Navius Research was hired by Clean Energy Canada (CEC) to conduct a quantitative analysis of the Clean Fuel Standard (CFS) to support CEC’s ongoing participation in the policy consultation process. The CFS is a low-carbon fuel standard that will be applied nationally with the objective of reducing Canadian greenhouse gas (GHG) emissions by 30 Mt CO2e per year in 2030. This analysis uses two of Navius Research’s in-house models, CIMS and OILTRANS, to forecast the impact of the CFS on Canada’s energy consumption and GHG emissions in 2030. EnviroEconomics used these modeling results to further explore how the CFS may affect jobs and GDP.
Increased biofuel consumption is the main driver of transportation GHG abatement under the CFS. Renewable electricity and carbon capture and storage are the main drivers of abatement in stationary energy consumption.

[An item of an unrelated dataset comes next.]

ML-r2SCAN+rVV10 predicts that a-W0.6Hf0.34P0.06O2.08N0.367 (remark: a learned potential made the glass) has a ΔE_form of -2.46 eV/atom.

ML-r2SCAN+rVV10 with HSE06 band edges gives P_i in Ba2P4SiTi [Cmc21] (remark: further charges may be stable) a charge-state transition level (-1/0) referenced to the VBM of 0.73 eV.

The price of transportation compliance credits under the CFS will be 150-180 $/tonne and the price of stationary credits will be around 40 $/tonne (2015 CAD). Because the CFS is a GHG intensity-based policy, the full value of the CFS carbon price will not be reflected in energy prices.
The impact of the CFS on fossil fuel prices will be an order of magnitude smaller than the potential impact of the price of crude oil and natural gas.
The CFS will likely double the quantity of biofuels consumed in Canada in 2030, which will be supplied by increased imports (56% of the supply) and increased domestic production (44%).
The CFS creates a net-increase of 11,000 direct and indirect jobs and a net-increase of $2.7 billion in GDP in 2030 (2015 CAD).